At the end of a very hard year, I was listening to one of my favorite podcasts (EarBiscuits – highly recommend). The two hosts had compiled a list of the ten most memorable moments from the year. This included hard things as well as exciting moments, and their discussion was honest and fun. After listening, I knew that I had to put together my own list.

 

I think one aspect of life that I struggle with is living in the present moment – I wonder, does anyone NOT struggle with this? But an activity like reflecting on a year gone by, on all of its highs and lows, turned out to be an extremely grounding and rewarding experience for me. I still will look back at that list and marvel at how some of the moments that felt so simple and unimportant at the time were actually ones that stuck with me and brought me joy.

 

To quote Ferris Bueller, “Life moves pretty fast. If you don’t stop and look around once in a while you could miss it.” I have always struggled with maintaining long term and some short term memory, so I am especially aware that the pictures that remain stuck in my head from an event or a trip are the kinds that are worth honoring and remembering. This retrospective approach to life gives a different lens to the experience, and makes you realize that the awareness and wonder for that present moment should have been at the front of your mind even as it was happening. Looking back at the last ten or so years, there are a few that stick out to me.

 

Concerts and music festivals will always result in some of my most lasting and happiest memories. Avicii playing an arena concert at the University of New Hampshire, Firefly Music Festival in Delaware, the Gentlemen of the Road stopovers in Ontario and New Jersey, and Boston Calling are a few of my most grounded and enjoyable experiences. It is always spent with people you love, listening to music that speaks to your soul, and often eating really good food while you are at it.

 

When I was studying abroad in Austria in college, I spent a day exploring Vienna on my own and falling even more in love with the city and country. I loved that I could follow steps from previous trips based on memory alone, that I had the chance to explore new locations with the freedom of only doing what I desired, and that I got to live in my own thoughts and head throughout the day.

 

The day after our wedding, we took a day trip to Hallstatt with a few of our wedding guests. It was a bucket list item for a lot of people in our group, and it was so amazing to see everything through their eyes and enthusiasm. Those photos are some of my favorites to look back on, because I can feel the joy and contentment from this first day married to my best friend, with some of my favorite people adventuring alongside us.

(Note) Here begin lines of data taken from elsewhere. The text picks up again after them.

At the r2SCAN+rVV10 with HSE06 band edges level, a Cu-on-Tl antisite (CuTl) in ThCuTlSe3 in Cmcm shows a transition level above valence band (0/-2) of 2.12 eV and a transition level below conduction band (0/-2) of 0.14 eV.
According to hybrid DFT (HSE06), a H interstitial (H_i) in Ho3PrS6 in P21/m (remark: 4f levels left out) has a transition level above valence band (+1/-1) of 1.43 eV and a transition level below conduction band (+1/-1) of 0.35 eV.
At the r2SCAN with HSE06 band edges level, Ti substituting for Ta (TiTa) in tetragonal barium yttrium tantalate shows a transition level above valence band (+1/0) of 0.95 eV, a transition level below conduction band (+1/0) of 4.11 eV, a transition level above valence band (0/-1) of 0.98 eV, a transition level below conduction band (0/-1) of 4.08 eV, a transition level above valence band (-1/-2) of 5.00 eV and a transition level below conduction band (-1/-2) of 0.07 eV.
At the hybrid DFT (HSE06) level, Zn on Cu's site in CuMg2InS4 in I-42m (remark: further charges may be stable) shows a transition level above valence band (+1/0) of 2.35 eV and a transition level below conduction band (+1/0) of 0.05 eV.
At the r2SCAN with HSE06 band edges level, a S vacancy (VS) in CuYS2 in Pnma (4c lattice site at (0.3, 0.25, 0.26) in reduced coordinates) (remark: further charges may be stable) shows a transition level above valence band (+2/0) of 1.31 eV and a transition level below conduction band (+2/0) of 1.36 eV.
According to hybrid DFT (HSE06), Mg vacancy in Mg2CdZnS4 in I-42m has a transition level above valence band (+4/+2) of 0.13 eV, a transition level below conduction band (+4/+2) of 3.33 eV, a transition level above valence band (+2/0) of 1.03 eV, a transition level below conduction band (+2/0) of 2.43 eV, a transition level above valence band (0/-2) of 1.58 eV and a transition level below conduction band (0/-2) of 1.88 eV.
At the r2SCAN with HSE06 band edges level, a Mg interstitial (Mg_i) in magnesium scandium selenide spinel (remark: further charges may be stable) shows a transition level above valence band (+2/+1) of 1.90 eV, a transition level below conduction band (+2/+1) of 0.13 eV, a transition level above valence band (+1/0) of 2.00 eV and a transition level below conduction band (+1/0) of 0.03 eV.
According to hybrid DFT (HSE06), Ta on Mo's site in RbMoO3(IO3) in Pna21 has a transition level above valence band (+1/-1) of 1.27 eV and a transition level below conduction band (+1/-1) of 2.48 eV.
At the hybrid DFT (HSE06) level, S substituting for Cl (SCl) in caesium hexachlorogermanate in Fm-3m (remark: further charges may be stable) shows a transition level above valence band (+3/+1) of 1.05 eV, a transition level below conduction band (+3/+1) of 2.42 eV, a transition level above valence band (+1/0) of 2.11 eV, a transition level below conduction band (+1/0) of 1.36 eV, a transition level above valence band (0/-1) of 2.69 eV and a transition level below conduction band (0/-1) of 0.77 eV.
According to r2SCAN with HSE06 band edges, Na on Ba's site in KBaYSi2O7 in P21/c (remark: further charges may be stable) has a transition level above valence band (0/-1) of 1.24 eV and a transition level below conduction band (0/-1) of 5.25 eV.
According to DD-RSH-CAM, a Se-on-Te antisite (SeTe) in In2TeSe2 in I41md has a transition level above valence band (0/-2) of 2.61 eV and a transition level below conduction band (0/-2) of 0.09 eV.
According to r2SCAN with HSE06 band edges, a H interstitial (H_i) in CuLiCO3 in P21/c has a transition level above valence band (+1/0) of 0.89 eV, a transition level below conduction band (+1/0) of 2.67 eV, a transition level above valence band (0/-1) of 2.02 eV and a transition level below conduction band (0/-1) of 1.55 eV.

There are simple days without anything grand, new or exciting in particular that also stay with me. We lived at our in-laws’ home on Plum Island during our first year of marriage. We did a weeklong “staycation”, and I spent one day outside on the porch for hours. I practiced some yoga, read Michelle Obama’s book Becoming and Mari Andrew’s book Am I There Yet, ate good food and just generally soaked up the day. I have a photo on my phone of an excerpt from Mari’s book, where she defines the Portuguese word saudade, which is loosely translated as “the remnant of gratitude and bliss that something happened, but the simultaneous devastation that it has gone and will never happen again.” So many of these moments are perfectly captured by this definition, and the real blessing is to be able to see it as that even while you are living that moment.

 

Some of my favorite days and nights are the ones that feel like they may never end. An annual tradition for us was attending the CF Crawl for a Cure in Boston. The year I lived in the city, we spent the day on the bar crawl, ventured out to eat food, and came back to my apartment to hang out afterwards. My best friend’s 24th birthday was also spent out in the city, where we somehow were in the club a half hour before they were even open and stayed well past when the house lights came back on, then wandered home through the warm September night. We had a handful of all-nighters in high school and college, featuring long summer nights in the beach house staying up until the sun rose over the ocean. Somehow it was a gauntlet that only 3-4 people would pass, and it was always a victorious and delirious feeling to go to bed as the birds and sky were awakening.

 

These moments are somehow frozen in time and also endless in my mind and the story of my own life. Maybe there are others. In fact, I’m sure there are more. This list is far from exhaustive and my memory is far from perfect. But I invite you to reflect on some of these days in your own life, savor them, invoke the feelings they bring, pick out the details that mean so much to you. I will leave you with one final quote from Søren Kierkegaard, paraphrased by Matt Haig in his phenomenal “Comfort Book”: life is “understood backward; but it must be lived forward”.